The Anti-Hindu RTE (Right To Education) Law is Shutting Down Schools

Behavioral economics has several theories that explain why human makes certain choices given the circumstances. Often the same problem when presented in a different form makes people chose completely different options.

Should poor students get good education ?

Almost any reasonable human being is likely to Yes. All of us would love to see poor people getting good education. This is how politicians and media often dumbs down a complex issue. This is a simple question that general population can understand and answer. It can be asked in 5 seconds and people can think 2 seconds to answer it. Politicians rally support claiming “lets give good education to poor people”. A law with several pages get passed. People cheer.

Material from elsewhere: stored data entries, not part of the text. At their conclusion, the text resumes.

Computed values

Formula, Space group, Method, Result, observed
AuKS, "Pnma, #62", r2SCAN+rVV10, ρ_calc 5.06 g/cm^3; signed distance to the hull of all other phases (positive above) 25 meV/atom; atomisation energy per atom 3.42 eV/atom, -
W2Ti3O12, "Pbcn, #60", DFT (r2SCAN), ρ_calc 4.18 g/cm^3; signed distance to the hull of all other phases (positive above) 106 meV/atom; atomisation energy per atom 6.51 eV/atom, -
Ga2Ni3Ge, "P-6m2, #187", DFT (r2SCAN), ρ_calc 7.77 g/cm^3; atomisation energy per atom 4.29 eV/atom; density of states at the Fermi energy 0.498 per eV per atom, -
Sn5Zr3O16, "Cmmm, #65", DFT (r2SCAN), ρ_calc 6.26 g/cm^3; signed distance to the hull of all other phases (positive above) 31 meV/atom; atomisation energy per atom 5.82 eV/atom, -
CsGeTe2, "P21/c, #14", r2SCAN+rVV10, ρ_calc 4.56 g/cm^3; signed distance to the hull of all other phases (positive above) 20 meV/atom; atomisation energy per atom 3.08 eV/atom, -
Ga3Li, "P42/mnm, #136", DFT (r2SCAN), ρ_calc 5.14 g/cm^3; signed distance to the hull of all other phases (positive above) 306 meV/atom; atomisation energy per atom 2.47 eV/atom; density of states at the Fermi energy 0.33 per eV per atom, -
Ge2SiAs, "R-3, #148", r2SCAN+D4, ρ_calc 4.59 g/cm^3; signed distance to the hull of all other phases (positive above) 62 meV/atom, -
Cs4HgCdSn2, P-1, r2SCAN+rVV10, ρ_calc 4.73 g/cm^3; signed distance to the hull of all other phases (positive above) 61 meV/atom; atomisation energy per atom 1.79 eV/atom, -
AlGaSb2, "P-4m2, #115", r2SCAN+rVV10, ρ_calc 4.90 g/cm^3; signed distance to the hull of all other phases (positive above) 4 meV/atom; atomisation energy per atom 3.31 eV/atom, -
Ti3SiC3, P63mc, DFT (r2SCAN), ρ_calc 4.43 g/cm^3; atomisation energy per atom 6.69 eV/atom; density of states at the Fermi energy 0.367 per eV per atom, -
GePo7O16, "C2/c, #15", DFT (r2SCAN), ρ_calc 8.84 g/cm^3; signed distance to the hull of all other phases (positive above) 44 meV/atom; atomisation energy per atom 3.83 eV/atom, -
Bi8Cd4Mg4Li7Na, "I-4m2, #119", r2SCAN+rVV10, ρ_calc 6.00 g/cm^3; signed distance to the hull of all other phases (positive above) 15 meV/atom, -
Ni9Mg2Ge8, "P-31m, #162", DFT (r2SCAN), ρ_calc 7.59 g/cm^3; atomisation energy per atom 4.28 eV/atom; density of states at the Fermi energy 0.282 per eV per atom, -
MnMgGe2O6, "R3, #146", r2SCAN+U, ρ_calc 5.28 g/cm^3; signed distance to the hull of all other phases (positive above) 17 meV/atom, -
beta-gallium oxyhydroxide, -, DFT (r2SCAN), ρ_calc 5.39 g/cm^3; atomisation energy per atom 4.39 eV/atom, "GaO(OH) (orthorhombic, Pnma): density 5.23 g/cm³ (298 K)"
Sb2Se3 (antimony triselenide), "P-3m1, #164", r2SCAN+rVV10, ρ_calc 5.77 g/cm^3; signed distance to the hull of all other phases (positive above) 22 meV/atom; atomisation energy per atom 3.01 eV/atom, "Sb2Se3 (Pnma): cohesive energy 2.82 eV per atom (heats of formation); Sb2Se3 (orthorhombic, Pnma): density 5.81 g/cm³"
Ti2WC3, P-3m1, DFT (r2SCAN), ρ_calc 8.59 g/cm^3; signed distance to the hull of all other phases (positive above) 74 meV/atom; atomisation energy per atom 7.37 eV/atom; density of states at the Fermi energy 0.27 per eV per atom, -
O2SbF6, "C2/m, #12", r2SCAN+rVV10, ρ_calc 3.26 g/cm^3; signed distance to the hull of all other phases (positive above) 42 meV/atom; atomisation energy per atom 3.25 eV/atom, -
TlCdO2, P4/mmm, DFT (r2SCAN), ρ_calc 9.92 g/cm^3; signed distance to the hull of all other phases (positive above) 157 meV/atom; atomisation energy per atom 3.06 eV/atom; density of states at the Fermi energy 0.21 per eV per atom, -
GeSbSe, "P-3m1, #164", rev-vdW-DF2, ρ_calc 5.66 g/cm^3; signed distance to the hull of all other phases (positive above) 62 meV/atom; density of states at the Fermi energy 0.10 per eV per atom, -
Ti2Hf2Sc3Ge2N10, "P-3m1, #164", r2SCAN+rVV10, ρ_calc 6.87 g/cm^3; atomisation energy per atom 6.47 eV/atom; density of states at the Fermi energy 0.20 per eV per atom, -
Ru3ScB, "Pm-3m, #221", DFT (r2SCAN), ρ_calc 8.66 g/cm^3; signed distance to the hull of all other phases (positive above) 166 meV/atom; atomisation energy per atom 6.15 eV/atom; density of states at the Fermi energy 1.36 per eV per atom, -
Cd2Ni3TeO8, P4332, r2SCAN+U, ρ_calc 6.45 g/cm^3; signed distance to the hull of all other phases (positive above) 14 meV/atom, -
Al2SbAs, I-42d, r2SCAN+rVV10, ρ_calc 4.04 g/cm^3; signed distance to the hull of all other phases (positive above) 18 meV/atom; atomisation energy per atom 3.74 eV/atom, -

The passed law can be summarized in following points:

  1. Government selects all schools that are run by Hindu people only.
  2. Government then makes hundreds of rules that give 100% control to state education department over how these schools are run, what fees they can charge, what admission criteria they can use.
  3. Any school that fails to comply with the long list of these rules then can be simply be closed down or taken over officially by the state government.
  4. Government then forces the school to give 25% of seats to government for free. Which means other 75% of the students are forced to pay for remaining 25% as cross subsidy.
  5. These 25% seats are then given away to various castes based on a lottery where neither students nor schools can control which school a child should study in.
  6. Government controls admission for remaining 75% of the seats as well except that there is no specific reservation for any caste and students have to apply for those seats themselves.
  7. If the government can not fill the 25% seats they have taken away forcibly from these schools then those benches are to be kept vacant every academic year that is then cant be filled untill 8th standard.
  8. RTE is applicable to all Hindu schools. Both aided and unaided. It is not applicable to any Christian/Muslim/Jain i.e minority-run school irrespective of whether they are aided by taxpayer money or not.

Coming back to the previous question of “Should poor students get good education ?” Do people think this law solves the problem ? Barely. It aggravates the problem.

Fundamental Problems

Religious Discrimination

While almost all provisions are either bad or worse the most significant problem is it is applicable only to Hindu schools. All Christian, Muslims and other minority schools are exempt. For a state like Goa, 50% of schools are Church run. For Kerala it is even higher.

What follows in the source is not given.